In the early days of SQL, the language was designed to match the then poor computer hardware capabilities to ensure its viability, which has become the cause of its awkwardness in adapting to the hardware environment of contemporary computers, which mean large memory, multiple parallel threads and cluster. A SQL JOIN is performed by key values; but, with a large memory, it can be done according to addresses without the need of calculating and comparing HASH values, considerably increasing performance. A SQL data table is unordered; while it’s easy to perform segment-based parallel processing for computations over a single table, it’s hard to achieve the synchronous, dynamic segmentation for a multi-table JOIN. Generally we need to divide each of the multiple tables into a number of segments in advance, making it impossible to set the number of parallel threads according to the machine load on an ad hoc basis. Theoretically, SQL doesn’t differentiate between dimension tables and fact tables, and it simply defines a JOIN operation as a filtering of the Cartesian product. So for cluster computations, a JOIN of multiple big tables inevitably involves a large number of hash shuffle actions that consume network resources heavily. With a node-intensive cluster, the high network latency would outweigh any benefits gained.

A brand-new algebra system and computational model could overcome those SQL weaknesses to obtain high performance by both conveniently expressing high-performance algorithms and making good use of the available hardware capabilities.

But with a non-SQL external interface, the new computing engine won’t be compatible with the SQL code.

We are not talking about the NoSQL databases. They are not intended for high-performance computations. Rather, they sacrifice the computational ability for the scale-out ability, which actually goes against the trend of big data computing as computations becoming more and more complex.

Is there any way to have both high performance and good compatibility? Like adopting a new core model, based on which the SQL syntax is interpreted; or migrating the SQL code automatically under a new system.

Theoretically the answer is yes because, in spite of the large workloads, it’s not difficult to interpret SQL code or migrate it under another system. Both ways can only realize the syntax compatibility, but can’t achieve high performance. High-efficiency code can only be produced based on features of the computational model. As SQL syntax doesn’t define those features, the previous practical optimization issue is still inevitable even after the migration. Migration alone can’t attain the best-effect. In reality, for two SQL-based database products that implemented SQL syntax differently, it’s barely possible to interpret the syntax of one of them by the other or move code between them without compromising the performance. Though every emerging big data platform vendor volunteers to offer their migration technology to reduce the cost of moving code from the conventional databases, few are successful.

Well, what’s the best choice for big data platform product vendors?

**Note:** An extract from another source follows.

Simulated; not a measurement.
{"formula": "Sc4AuAsSe2", "space_group": "P2/m", "property": "relaxed structure and formation energy", "method": {"name": "r²SCAN", "program": "our DFT code", "known_error": "On compounds other than oxides and halides in our tests, it missed measured formation enthalpies by 0.06 eV per atom and volumes by 1.6% on average. Its competing phases and elements may have used any of our builds. Put on one zero, their energies agreed within 0.13 meV per atom in nine of ten, but about one magnetic run in fifty ended in another state."}, "notes": ["A learned potential took the relaxation's first steps, and DFT finished it. No distortion of lower symmetry was looked for, except any that an order of spins or orbitals brings, so the crystal may be unstable against one.", "The values with spin–orbit coupling rest on a further run, with no atom moved. All the others leave it out. In our tests on six compounds, our DFT code and VASP differed by 0.01 eV per atom on average in the coupling's effect on the formation energy.", "The hull is built from a list of measured and predicted phases of these elements, in the same method. Most of those were relaxed by a learned potential and then loosely by DFT, which in a few left the potential's cell as it was.", "In our tests the cohesive energies of 22 transition metals missed by 0.4 eV per atom on average, and a compound carries its elements' errors in proportion.", "The states at the Fermi level are averaged over about 0.1 eV.", "A label such as Sc1 counts that element's sites, in the structure's order.", "Our list of phases has no other structure of this formula, so none was compared."], "structure": {"cell": {"a": 6.73, "b": 3.826, "c": 6.819, "beta": 108.54}, "sites": [["Sc", "2m", 0.2567, 0, 0.7579], ["Sc", "2n", 0.2526, 0.5, 0.248], ["Au", "1a", 0, 0, 0], ["As", "1e", 0.5, 0.5, 0], ["Se", "1f", 0, 0.5, 0.5], ["Se", "1g", 0.5, 0, 0.5]], "relaxed_in": "r²SCAN", "before_relaxation": {"source": "a calculated one from the Alexandria database", "space_group": "P2/m", "cell": {"a": 6.735, "b": 3.839, "c": 6.841, "beta": 108.41}, "sites": [["Sc", "2m", 0.259, 0, 0.7559], ["Sc", "2n", 0.256, 0.5, 0.2529], ["Au", "1a", 0, 0, 0], ["As", "1e", 0.5, 0.5, 0], ["Se", "1f", 0, 0.5, 0.5], ["Se", "1g", 0.5, 0, 0.5]]}}, "values": {"formation_energy_eV_per_atom": -1.481, "energy_above_hull_meV_per_atom": 76, "cohesive_energy_eV_per_atom": 4.91, "band_gap_eV": 0.0, "states_at_fermi_level_per_eV_per_atom": 0.57, "unenhanced_sommerfeld_coefficient_mJ_per_K2_per_mol_of_atoms": 1.35, "density_g_per_cm3": 6.08, "volume_Å3_per_atom": 20.81, "magnetic_order": "none", "formation_energy_with_spin_orbit_eV_per_atom": -1.496, "band_gap_with_spin_orbit_eV": 0.0, "states_at_fermi_level_with_spin_orbit_per_eV_per_atom": 0.56, "dimensions_of_bonding": 3, "is_polar": false, "nearest_neighbours_Å": {"Sc–As": 2.71, "Sc–Au": 2.74, "Sc–Se": 2.75}, "neighbours": {"Sc1": "2 As at 2.71 Å, 1 Au at 2.74 Å and 3 Se (1 at 2.76 and 2 at 2.79 Å)", "Sc2": "1 As at 2.72 Å, 3 Se (2 at 2.75 and 1 at 2.77 Å) and 2 Au at 2.75 Å [ScAsSe₃, with angles of 88, 89, 91 and 180°]", "Au": "6 Sc (2 at 2.74 and 4 at 2.75 Å) [octahedron]", "As": "6 Sc (4 at 2.71 and 2 at 2.72 Å)", "Se1": "6 Sc (2 at 2.77 and 4 at 2.79 Å)", "Se2": "6 Sc (4 at 2.75 and 2 at 2.76 Å)"}, "shortest_distances_of_other_pairs_Å": {"Sc–Sc": 3.83, "Au–Au": 3.83}, "lowest_mixture_of_other_formulas": [{"formula": "Sc2AsSe", "space_group": "P6_3/mmc", "share_of_atoms": 0.5, "formation_energy_eV_per_atom": -1.767, "structure_is_from": "Alexandria"}, {"formula": "ScSe", "space_group": "P6_3/mmc", "share_of_atoms": 0.25, "formation_energy_eV_per_atom": -1.836, "structure_is_by_analogy": true}, {"formula": "ScAu", "space_group": "Cmcm", "share_of_atoms": 0.25, "formation_energy_eV_per_atom": -0.86, "structure_is_by_analogy": true}], "energy_above_that_mixture_meV_per_atom": 76}, "notes_on_the_results": {"notes": ["Through its 2 As and 3 Se, Sc1 shares edges with 8 Sc, and corners with 9 Sc (Sc–As/Se–Sc 89 to 180°). Through its 1 As and 3 Se, Sc2 shares edges with 5 Sc, and corners with 10 Sc (Sc–Se/As–Sc 88 to 180°). That count leaves out Au.", "The formation energy is relative to hcp Sc (ferromagnetic in r²SCAN, unlike the real metal; the moments lower that metal by about 40 meV per Sc atom), fcc Au, black As (not its usual form) and trigonal Se.", "The ScSe in the mixture lies 33 meV per atom below a measured form, which is in space group Fm-3m (COD 1537916).", "The ScAu in the mixture lies 5 meV per atom below a measured form, which is in space group Pm-3m (COD 1510291).", "No lower state came from starting with parallel or opposed spins."]}, "run_times": {"relaxation_and_ground_state": ["The learned potential PET-MAD, first guess at the structure, which DFT may not use (8 atoms): 9 s on 4 vCPUs (AMD EPYC).", "Our DFT code, r²SCAN single point, 8 runs (8 atoms): from 11 s (200 k-points, light settings) to 38 s (200 k-points, spin-polarised, light settings) on 4 vCPUs, summing to 3.3 min.", "Our DFT code, r²SCAN single point, 3 runs: from 9 s (8 atoms, 560 k-points) to 17 s (16 atoms, 100 k-points, spin-polarised, light settings) on 16 vCPUs (AMD EPYC), summing to 38 s.", "Our DFT code, r²SCAN relaxation (8 atoms, 240 k-points, 4 steps): 7 s on 16 vCPUs (AMD EPYC).", "Our DFT code, r²SCAN single point with band energies (8 atoms, 250 k-points, bands at 374 k-points): 12 s on 16 vCPUs (AMD EPYC).", "Our DFT code, r²SCAN single point with density of states (8 atoms, 128 k-points, 1,024-point k-mesh for the density of states): 12 s on 16 vCPUs (AMD EPYC).", "Our DFT code, r²SCAN+SOC single point with density of states (8 atoms, 128 k-points, 1,024-point k-mesh for the density of states): 31 s on 16 vCPUs (AMD EPYC).", "Together these used 40 vCPU-minutes."]}}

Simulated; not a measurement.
{"formula": "MnO(SeO4)", "space_group": "C2/c", "property": "dielectric response", "method": {"name": "r²SCAN+U (U = 1.7 eV on Mn) finite displacements for the vibrations and the Born charges, by forces and Berry phases, and HSE06 perturbation theory for the electronic permittivity, at 0 K, in its magnetic order", "program": "dft", "known_error": "In our tests of this method on magnetic insulators in which HSE06 gave a value, most of them with a U, the electronic permittivity was typically 5% from the measured one (12 crystals, whose mean errors reached 10%), and the static one typically 7% (15, many measured at room temperature, whose mean errors reached 21%)."}, "notes": ["Perturbation theory here doesn't take r²SCAN with spin, so the electronic permittivity is HSE06's, on the same structure.", "The indices and the reflectance, at normal incidence, hold well below the gap and above the vibrations, and the polarisability is by Clausius and Mossotti's relation. A single permittivity is a mean over directions, and the single index and the reflectance follow from the mean electronic permittivity. The principal indices are listed lowest first, and the birefringence is their spread.", "Tensors have x along a and y in the plane of a and b, and a Born tensor is that of the atom at its site's listed position, with a row for each direction of the field. An element's sites are numbered in the structure's order.", "The listed frequencies are harmonic, at Γ and transverse, with each degenerate set given once. Stability away from Γ wasn't calculated.", "The remaining notes are on the crystal's structure and ground state.", "In our tests on oxides, the gap in r²SCAN with a U missed measured ones by 0.5 eV on average, and was about as often too wide as too narrow.", "r²SCAN+U can choose the wrong magnetic order, or give one to a crystal that really has none."], "caution": "Some of these results are doubtful; see the notes after them.", "structure": {"cell": {"a": 6.434, "b": 8.359, "c": 6.822, "beta": 113.72}, "sites": [["Mn", "4a", 0, 0, 0], ["Se", "4e", 0, 0.3172, 0.25], ["O", "4e", 0, 0.9349, 0.25], ["O", "8f", 0.118, 0.2091, 0.1193], ["O", "8f", 0.1895, 0.4323, 0.4322]], "relaxed_in": "r²SCAN+U (U = 1.7 eV on Mn)", "starting_structure": "a calculated one from the Materials Project"}, "values": {"static_permittivity": 16.4, "electronic_permittivity": 5.43, "ionic_permittivity": 10.9, "refractive_index": 2.33, "principal_refractive_indices": [2.073, 2.128, 2.733], "birefringence": 0.659, "reflectance_below_the_gap": 0.16, "electronic_polarisability_Å3_per_formula_unit": 12.0, "static_permittivity_tensor": [[10.7, 0, -3.7], [0, 12.8, 0], [-3.7, 0, 25.6]], "electronic_permittivity_tensor": [[4.48, 0, -0.73], [0, 4.53, 0], [-0.73, 0, 7.29]], "born_charges_e": [{"site": "Mn", "mean": 5.98, "tensor": [[4.82, -0.6, -2.4], [-1.25, 4.45, 0.58], [-0.69, -1.08, 8.68]]}, {"site": "Se", "mean": 4.58, "tensor": [[4.03, 0, 1.93], [0, 5.2, 0], [-0.76, 0, 4.51]]}, {"site": "O1", "mean": -3.4, "tensor": [[-2.05, 0, 2.36], [0, -1.03, 0], [2.08, 0, -7.13]]}, {"site": "O2", "mean": -1.78, "tensor": [[-0.98, 0.41, 0.16], [0.53, -2.72, -1.04], [0.43, -1.24, -1.65]]}, {"site": "O3", "mean": -1.8, "tensor": [[-2.42, -0.94, -1.11], [-0.98, -1.59, -0.65], [-0.74, -0.48, -1.39]]}], "infrared_active_frequencies_cm-1": [156, 161, 213, 250, 255, 256, 282, 292, 334, 340, 357, 420, 449, 504, 517, 545, 548, 767, 771, 809, 824], "permittivity_that_each_adds": [0.14, 0.16, 0.21, 1.22, 0.22, 1.16, 0.21, 0.49, 0.06, 1.37, 0.37, 0.54, 0.15, 0.15, 3.46, 0.01, 0.11, 0.31, 0.41, 0.2, 0.0], "other_optical_frequencies_cm-1": [88, 144, 152, 201, 234, 309, 315, 317, 364, 432, 433, 487, 516, 787, 815, 816, 842, 905], "highest_polar_longitudinal_frequency_cm-1": 907}, "ground_state": {"method": "r²SCAN+U", "program": "dft", "energy_above_hull_meV_per_atom": 108, "magnetic_order": "antiferromagnetic"}, "notes_on_the_results": {"notes": ["Of the 10.9 that the ions add to the mean permittivity, 3.46 comes from the vibration at 517 cm⁻¹ (kinetic energy 89% O and 11% Mn), 1.37 from that at 340 cm⁻¹ (74% O and 24% Mn) and 1.22 from that at 250 cm⁻¹ (65% O, 24% Mn and 11% Se). The lowest vibration that adds 0.1 or more is at 156 cm⁻¹ (61% O and 31% Mn), and adds 0.14. The polar vibrations' mean frequency, weighted by what each adds and taken over inverse squares, is 331 cm⁻¹.", "The lowest optical vibration's kinetic energy is 79% O and 21% Se, and the highest one's 88% O and 12% Se.", "Where the gap without exact exchange is narrow or closed, as it is here, HSE06's electronic permittivity can be far off.", "The structure's symmetry forbids piezoelectricity.", "For comparison, the crystal was relaxed again and calculated wholly in PBEsol, with a U of 3.9 eV on Mn. Its volume there is 0.3% larger. That gives a mean electronic permittivity of 8.48 and a static one of 17.9, with the lowest vibration at 95 cm⁻¹. That relaxation, and any run in PBEsol with phonons or Berry phases, count in this record's times, but not in its values."]}, "run_times": {"this_property": ["r²SCAN+U finite-difference Γ-point phonons with their ground state (14 atoms, 144 k-points, spin-polarised): 14 min on 16 vCPUs (AMD EPYC).", "r²SCAN+U single point with Berry-phase polarisation, 24 runs (14 atoms, 294 k-points, spin-polarised): 77 s to 2.4 min each on 16 vCPUs (AMD EPYC), summing to 46 min.", "HSE06 single point (14 atoms, 48 k-points, spin-polarised): 46 s on 16 vCPUs (AMD EPYC).", "HSE06 DFPT permittivity and Born charges with their ground state (14 atoms, 48 k-points, 6×6×6 k-mesh for the field's response in a reduced basis, 18-point k-mesh for the exact exchange in that response, spin-polarised): 42 min on 32 vCPUs (AMD EPYC).", "PBEsol+U single point (14 atoms, 63 k-points, spin-polarised): 18 s on 4 vCPUs (AMD EPYC).", "PBEsol+U single point, 2 runs (14 atoms, spin-polarised): 17 s (288 k-points) and 17 s (245 k-points) on 16 vCPUs (AMD EPYC).", "PBEsol+U relaxation (14 atoms, 120 k-points, spin-polarised, 6 steps): 25 s on 16 vCPUs (AMD EPYC).", "PBEsol+U single point with band energies, 3 runs (14 atoms, 245 k-points, spin-polarised): from 17 s (bands at 51 k-points) to 30 s (bands at 93 k-points) on 16 vCPUs (AMD EPYC), summing to 74 s.", "PBEsol+U DFPT Γ-point phonons, permittivity and Born charges with their ground state (14 atoms, 245 k-points, 800-point k-mesh for the field's response in a reduced basis, spin-polarised): 28 min on 32 vCPUs (AMD EPYC).", "Together these used 54 vCPU-hours."]}}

For products with medium and short-term perspective, it’s reasonable to stick with SQL for the purpose of rolling out fast, with performance increased mainly by enhancing the hardware capacity or scaling out the cluster. For products with long-term perspective, my opinion is that, in order to achieve high performance, it’s necessary to replace a computational model based on the relational algebra by one based on a better mathematical theory and to abandon SQL - the new model won’t be able to support SQL, either. It takes long to establish and improve a new computing eco-system, but those who have patience will be handsomely rewarded.